Clemens gave up three runs in the first inning, and after the Yanks climbed back to tie the game 3-3, he gave up two more runs in the seventh and left to scattered boos.
And after the Bombers had lost their first home game of the year, they were left scratching their heads at a five-time Cy Young winner who can dominate one inning and disintegrate the next.
“He was in command. I don’t think he tired, he just made a couple of pitches that weren’t good pitches. I know it was frustrating to Roger,” said manager Joe Torre. “The guy’s a puzzle, that’s it.”
He’s been one since donning pinstripes. Clemens (62/3 innings, five hits, five runs) had pitched well in Texas last Wednesday, giving up just two runs and four hits over seven-plus innings before leaving with tightness in his back. But he wouldn’t use his back as an excuse, and it sure didn’t seem to bother his stuff yesterday.
He struck out nine to give him 3,344 in his career to pass Phil Niekro for eighth on the all-time list. But as good as his stuff was, it didn’t keep the Twins from getting two runs in the seventh – rookie catcher Matt LeCroy’s RBI double and Todd Walker’s sac fly – and two in the ninth to earn their sixth win in seven games.
“It was disappointing for the fact that we had fought back to tie,” Clemens said. “It would’ve taken just one or two pitches to make things happen differently. Obviously I’d rather have had better results, but I made good pitches. I made the pitches I wanted to make, they just got hits. The first inning [was the key]. You can’t go out and spot guys three runs.”
That’s exactly what he did, walking Walker and Cristian Guzman to lead off the game, and giving up a Matt Lawton single to load the bases. Walker scored on Ron Coomer’s infield out and Butch Huskey’s two-out single through the hole at short plated Guzman and Lawton. Ex-Yankee prospect Eric Milton (2-0) had a three-run lead before he ever took the mound.
Tino Martinez’s RBI single in the bottom of the inning cut it to 3-1. And after throwing 47 pitches in the first two innings, Clemens settled in, facing the minimum from the second through the sixth and fanning Guzman with a belt-high pitch in the fifth to pass Niekro.
Paul O’Neill led off the home sixth with a single to left, and when Twin LF Jacque Jones lost Bernie Williams’ routine fly in the sun, the Yanks had runners on first and second with nobody out. The 24-year-old Milton (6 IP, five hits, seven strikeouts), possibly shaken, uncorked a wild pitch to advanced the runners, and Martinez stroked an RBI single to right. Shane Spencer’s sac fly plated Williams with the tying run.
But Jones – who went 2-for-4 with two runs scored – redeemed himself in the top of the seventh, leading off with a double to left-center. Two pitches later LeCroy doubled past Alfonso Soriano at third to plate what proved to be the game-winner.

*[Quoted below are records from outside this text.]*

Computed values

1. ferroelectric LiTaO3: PBEsol volume 11 Å³/atom; vs lab value: volume = 10.57 Å³/atom (293 K, diffraction)
2. orthorhombic Al2ZrO5 (space group Cmcm): rigid-ion Morse (force field) volume 11 Å³/atom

crystal & symmetry & theory & remark & ΔH$_f$ [eV atom⁻¹] & measured \\
\hline
ordered Ge$_{0.5}$Si$_{0.5}$O$_2$ & P$\bar{4}$2$_1$m, #113 & LDA & doubtful: it includes the strain energy of another functional's geometry & -2.58 & - \\
HfTiMoNi & P4mm, #99 & vdW-DF-C09 & - & -0.28 & - \\
Sr$_4$CuAg$_3$Zn$_2$ & Cm, #8 & r2SCAN & - & -0.21 & - \\
SrAu$_2$Al$_2$ & P4/nmm, #129 & HSE06 & doubtful: it includes the strain energy of another functional's geometry & -0.64 & - \\
MgHf$_2$Pt$_4$Zn & R$\bar{3}$m, #166 & HSE06 & doubtful: it includes the strain energy of another functional's geometry & -1.05 & - \\
HfZr4Ti2N7 & R3m & HSE06 & - & -1.80 & - \\
Mg$_3$LaAl$_8$ & P3m1, #156 & PBEsol & - & -0.14 & - \\
AgCuO$_2$ & P2$_1$/c, #14 & r2SCAN & - & -0.49 & - \\
ordered AlTe0.25Se0.25S0.5 & No. 8 & r2SCAN+D3(BJ) & - & -0.78 & - \\
Hf$_2$ZrO & Pnna, #52 & r2SCAN & - & -1.47 & - \\
ordered PbS0.25Se0.25Te0.5 & No. 8 & r2SCAN & doubtful: it includes the strain energy of another functional's geometry & -0.56 & - \\
Ti2Pt & I4/mmm & OFR2 & doubtful: it includes the strain energy of another functional's geometry & -0.73 & - \\
HfZr$_2$Zn$_3$ & P4/mmm, #123 & r2SCAN-L & doubtful: it includes the strain energy of another functional's geometry & -0.27 & - \\
PtNi$_2$Cu$_5$ & I4/mmm, #139 & MACE-MPA-0 (machine-learned potential) & - & -0.05 & - \\
BaSrSn$_2$Zn$_2$Sb$_4$ & Cm, #8 & HSE06 & doubtful: it includes the strain energy of another functional's geometry & -0.49 & - \\
ordered V$_2$Al$_{0.25}$Ga$_{0.75}$ & Immm, #71 & PET-MAD-S 1.6 (machine-learned potential) & - & -0.22 & - \\
Hf$_4$Ni$_3$P$_8$ & P$\bar{4}$m2, #115 & PBEsol & - & -1.00 & - \\
lithium aluminum diselenide & I$\bar{4}$2d, #122 & PET-OMat-S (machine-learned potential) & - & -1.10 & - \\
OsAl & Pm-3m & SevenNet-l3i5 (machine-learned potential) & - & -0.42 & formation enthalpy = -77 kJ/mol, or -0.399 eV/atom (powder, direct synthesis calorimetry) \\
Sc$_5$AgSe$_8$ & F$\bar{4}$3m, #216 & N12 & - & -1.34 & - \\
Zr$_2$CrTiMn$_2$ & Cmcm, #63 & HSE06 & - & 0.77 & - \\
Ta$_2$W$_2$O$_{11}$ & R$\bar{3}$m, #166 & HSE06+D3(BJ) & doubtful: it includes the strain energy of another functional's geometry & -2.41 & - \\
Ti$_3$Au$_3$Zn$_3$AlGa$_2$ & P$\bar{1}$, #2 & vdW-DF-cx & doubtful: it includes the strain energy of another functional's geometry & -0.39 & - \\
RhAl$_3$ & Pnma, #62 & optPBE-vdW & - & -0.65 & - \\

Walker added a sac fly that inning, and Clemens’ walk to Guzman ended his day. Mike Stanton came on and picked Guzman off first, but the Twins led 5-3 and added two in the ninth off Jeff Nelson on a LeCroy sac fly and a Spencer throwing error.
“Our gameplan was to try to work him a little,” Jones said. “We’ve been a free-swinging team, but we’ve watched how the Yankees work pitchers and tire them out, so we set out to do that with Clemens and we think it worked.”
Said Yankee shortstop Derek Jeter: “Milton pitched well. You have to tip your hat to him. [But] by no stretch of the imagination are we playing up to our [expectations]. Rocket struggled in the first inning, but he pitched well enough to win. We have to find ways to score some runs.”